Published online by Cambridge University Press: 04 November 2009
Introduction
In a lecture at Oberwolfach in the 1980s with the title “Topology in permutation groups”, Helmut Wielandt defended the proposition that topology in permutation groups is of no use, and came to the conclusion that (with the addition of the word “almost”) this was indeed the case. Wielandt made it clear that he was not speaking about the topology of permutation groups. (There is a natural topology on the symmetric group, namely the topology of pointwise convergence. In the case of countable degree, the open subgroups are those lying between the pointwise and setwise stabiliser of a finite set, and the closed subgroups are the automorphism groups of first-order structures.) Nevertheless, many in the audience felt that Wielandt's conclusion was too pessimistic.
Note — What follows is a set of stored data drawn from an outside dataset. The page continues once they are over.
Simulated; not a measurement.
{"formula": "Mg3Ag12In", "space_group": "P4/mmm", "property": "Bader charges", "method": {"name": "r²SCAN, with Bader's analysis of the density", "program": "our DFT code", "known_error": "In our tests on over 100 crystals, our DFT code's and VASP's mean charges of an element differed by 0.01 e in the median, and by about 0.3 e at most, in perchlorates, where our DFT code's match a calculation with all the electrons."}, "notes": ["Sites are numbered by element in the order of the structure's list, and are given only where an element's atoms differ by 0.05 e or more.", "A Bader charge is not an oxidation state: in a salt it's usually smaller, and in an alloy it also counts how the atoms share the space.", "Our own script averages the atoms' charges, and gives any maximum of the density on a bond between two like atoms of a non-metal or metalloid to those atoms.", "Electrons between the atoms, as in an electride, count as an atom's unless the density has a maximum there."], "structure": {"cell": {"a": 4.149, "c": 16.447}, "sites": [["Mg", "1a", 0, 0, 0], ["Mg", "2g", 0, 0, 0.247], ["Ag", "1c", 0.5, 0.5, 0], ["Ag", "1d", 0.5, 0.5, 0.5], ["Ag", "2h", 0.5, 0.5, 0.2473], ["Ag", "4i", 0, 0.5, 0.1233], ["Ag", "4i", 0, 0.5, 0.3711], ["In", "1b", 0, 0, 0.5]], "relaxed_in": "r²SCAN", "starting_structure": "a calculated one from the Alexandria database"}, "values": {"mean_charges_e": {"Mg": 1.57, "Ag": -0.43, "In": 0.42}, "charges_of_unlike_sites_e": {"Ag1": -0.5, "Ag2": -0.16, "Ag3": -0.5, "Ag4": -0.54, "Ag5": -0.33}, "mean_basin_volumes_Å3": {"Mg": 6.2, "Ag": 20.5, "In": 18.4}}, "ground_state": {"method": "r²SCAN", "program": "our DFT code", "energy_above_hull_meV_per_atom": 5, "magnetic_order": "none"}, "run_times": {"this_property": ["Our DFT code, r²SCAN single point with Bader charges (16 atoms, 768 k-points): 36 s on 16 vCPUs (Intel Xeon)."]}}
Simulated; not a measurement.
{"formula": "FeGaF5", "space_group": "C2/m", "property": "electric field gradients and quadrupole couplings", "method": {"name": "r²SCAN+U (U = 2.5 eV on Fe)", "program": "dft", "known_error": "In our tests on 74 crystals, none a known magnet or with a U, 83 quadrupole couplings lay typically 10% from the measured ones, but small ones can be far off, and in four salts with nearly degenerate d orbitals Fe's Mössbauer splittings were mostly 1.6 to 3 times too large."}, "notes": ["The gradients are for atoms at rest. Vzz is the tensor's principal value of largest size. A coupling is the size of eQVzz/h, for the isotope's tabulated quadrupole moment Q (Stone, IAEA, INDC(NDS)-0833, 2021). A site's number counts its element's sites in the structure's order.", "The gradients are those of the magnetic state, whose order, uneven filling of the orbitals or slight distortion can give a site a gradient or an asymmetry that the structure's symmetry forbids. Where it makes a site's atoms differ, the largest is given. An NQR line leaves out the hyperfine field of that order, which would split it.", "The remaining notes are on the crystal's structure and ground state.", "In our tests on five chlorides and bromides, the gap in r²SCAN with a U was up to 1.5 eV too narrow. We have tested no fluoride, whose gap may be several eV too narrow.", "r²SCAN+U can choose the wrong magnetic order, or give one to a crystal that really has none.", "With a U, an order of the d orbitals can distort a crystal far more than it really does."], "caution": "Some of these results are doubtful; see the notes after them.", "structure": {"cell": {"a": 9.65, "b": 3.709, "c": 6.259, "beta": 128.48}, "sites": [["Fe", "2a", 0, 0, 0], ["Ga", "2d", 0, 0.5, 0.5], ["F", "2c", 0, 0, 0.5], ["F", "4i", 0.2525, 0, 0.2934], ["F", "4i", 0.4752, 0, 0.1754]], "relaxed_in": "r²SCAN+U (U = 2.5 eV on Fe)", "starting_structure": "a calculated one from the Alexandria database"}, "values": {"sites": {"Fe": {"Vzz_1e21_V_per_m2": 11.3, "asymmetry": 0.61}, "Ga": {"Vzz_1e21_V_per_m2": 0.98, "asymmetry": 0.65, "Vzz_axis": "along b (towards a neighbouring F)", "isotope": "69Ga", "quadrupole_coupling_size_MHz": 4.06, "highest_NQR_line_MHz": 2.17}, "F1": {"Vzz_1e21_V_per_m2": 15.1, "asymmetry": 0.13}, "F2": {"Vzz_1e21_V_per_m2": 13.3, "asymmetry": 0.07}, "F3": {"Vzz_1e21_V_per_m2": -8.26, "asymmetry": 0.8}}}, "ground_state": {"method": "r²SCAN+U", "program": "dft", "energy_above_hull_meV_per_atom": 27, "magnetic_order": "antiferromagnetic"}, "notes_on_the_results": {"notes": ["By Löwdin's projections, Ga's p orbital along the axis of Vzz holds 0.36 electrons, and the two across it 0.36 each on average. These counts move charge from anions to cations, so they compare only between sites with like neighbours, and to about 0.03 electron. In our tests an imbalance of under 0.2 electron followed the gradient poorly.", "Where the asymmetry is near 1, Vzz's sign and axis say little.", "The remaining notes are on the crystal's structure and ground state.", "The crystal's relaxation began in space group C2/c with 14 atoms in the primitive cell, and ended within 0.03 Å of the higher symmetry of space group C2/m.", "The electrons with a U may settle in several states, and this is the lowest that a search found in this cell."]}, "run_times": {"this_property": ["r²SCAN+U single point with electric field gradients (28 atoms, 120 k-points, spin-polarised): 42 s on 16 vCPUs (AMD EPYC).", "r²SCAN+U single point (28 atoms, 120 k-points, spin-polarised): 48 s on 16 vCPUs (AMD EPYC).", "Together these used 24 vCPU-minutes."]}}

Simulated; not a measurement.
{"formula": "La4Rh3Au", "space_group": "Pmm2", "property": "orbital make-up of the electronic states", "method": {"name": "r²SCAN, with Löwdin's projections of the states", "program": "our DFT code", "known_error": "In our tests on 61 crystals, our DFT code and VASP agreed within 0.05 eV on a centre and 1 point on a share nine times in ten, but another choice of orbitals often changes a share by 10 to 60% of itself, and typically moves a centre by 0.1 eV, or by 0.3 for an early metal's d and 0.7 for a metal's p."}, "notes": ["Our DFT code projects the states on free atoms' orbitals, made orthogonal by Löwdin's method, and our own script averages over energy, so counts and shares are approximate.", "A shell's centre is the mean energy of the middle 80% of its filled states, over all its element's atoms, and its marks are the means around their 10% and 90% points. Its count includes its share of the bonds, so a formally empty shell has one too.", "Energies are from the Fermi level, and states are counted down to −12 eV, or −17 for La 5d. A shell may have gaps between its marks, so its centre is a mean and needn't be a level. Weight in a distant band can pull a mark far out, and the centre too.", "Densities of states are of both spins, and are converged to about 5%, except beside narrow peaks and in dips. Those at the Fermi level are averaged over about 0.1 eV, so beside a steep edge they take in its tail.", "The rest of the states lies in shells that aren't named, such as most elements' outer s, or in no orbital, as between the atoms. Most metals' empty p shells aren't projected on, so their neighbours' counts and shares take in part of that weight.", "The d shell of La is wide enough to take in part of the neighbours' states, so its weight in the filled states and at the Fermi level can be too high.", "The f shell of La is empty in the free atom, so its count is mixed in from other states, and its weight in the filled states and at the Fermi level depends much on the projection.", "These states are calculated without spin–orbit coupling, which would split Au 5d."], "values": {"filled_shells": {"La 5d": {"electrons_per_atom": 2.1, "centre_eV": -2.18, "lower_mark_eV": -4.5, "upper_mark_eV": -0.4}, "La 4f": {"electrons_per_atom": 0.2, "centre_eV": -1.89, "lower_mark_eV": -3.8, "upper_mark_eV": -0.5}, "Rh 4d": {"electrons_per_atom": 8.4, "centre_eV": -2.2, "lower_mark_eV": -3.1, "upper_mark_eV": -1.4}, "Au 5d": {"electrons_per_atom": 9.5, "centre_eV": -5.3, "lower_mark_eV": -5.5, "upper_mark_eV": -4.6}}, "states_at_the_fermi_level_per_eV_per_atom": 0.58, "mean_states_per_eV_per_atom_in_ranges_from_the_fermi_level": {"−1.5 to 0 eV": 0.66, "−0.3 to 0 eV": 0.55, "0 to 0.3 eV": 0.64, "0 to 1.5 eV": 0.82}, "shares_at_the_fermi_level_percent": {"La 5d": 58, "Rh 4d": 12, "La 4f": 5, "Au 5d": 1, "the rest": 23}, "states_at_the_fermi_level_per_eV_per_atom_of_its_element": {"La 5d": 0.68, "La 4f": 0.062, "Rh 4d": 0.19, "Au 5d": 0.047}}, "structure": {"cell": {"a": 3.997, "b": 4.561, "c": 10.78}, "sites": [["La", "1a", 0, 0, 0], ["La", "1b", 0, 0.5, 0.2957], ["La", "1c", 0.5, 0, 0.5027], ["La", "1d", 0.5, 0.5, 0.7686], ["Rh", "1a", 0, 0, 0.7444], ["Rh", "1b", 0, 0.5, 0.5523], ["Rh", "1c", 0.5, 0, 0.2388], ["Au", "1d", 0.5, 0.5, 0.066]], "relaxed_in": "r²SCAN", "starting_structure": "a calculated one from the Alexandria database"}, "ground_state": {"method": "r²SCAN", "program": "our DFT code", "energy_above_hull_meV_per_atom": 30, "magnetic_order": "none"}, "notes_on_the_results": {"notes": ["Within 1.5 eV of the Fermi level the density of states, per eV and atom and averaged over about 0.1 eV, is highest (1.71) at the lower end of that range. Within 1.5 eV of the Fermi level it is lowest (0.27) at −0.50 eV."]}, "run_times": {"this_property": ["Our DFT code, r²SCAN single point with density of states (8 atoms, 288 k-points, 1,530-point k-mesh for the density of states): 51 s on 16 vCPUs (AMD EPYC)."]}}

Since then, further results have supported this view. The present paper is a survey of some of these results. I begin with an account of Wielandt's own work on the subject, the connection of non-Hausdorff topologies preserved by G and the notions of primitivity and strong primitivity. The next topic is a theorem of Macpherson and Praeger, according to which a primitive group which preserves no non-trivial topology is highly transitive. Their proof uses some deep results from model theory. I give an elementary argument to replace part of the proof.
Some topologies low in the separation hierarchy can be interpreted as relational structures (specifically, preorders), so that their homeomorphism groups are closed subgroups of the symmetric group.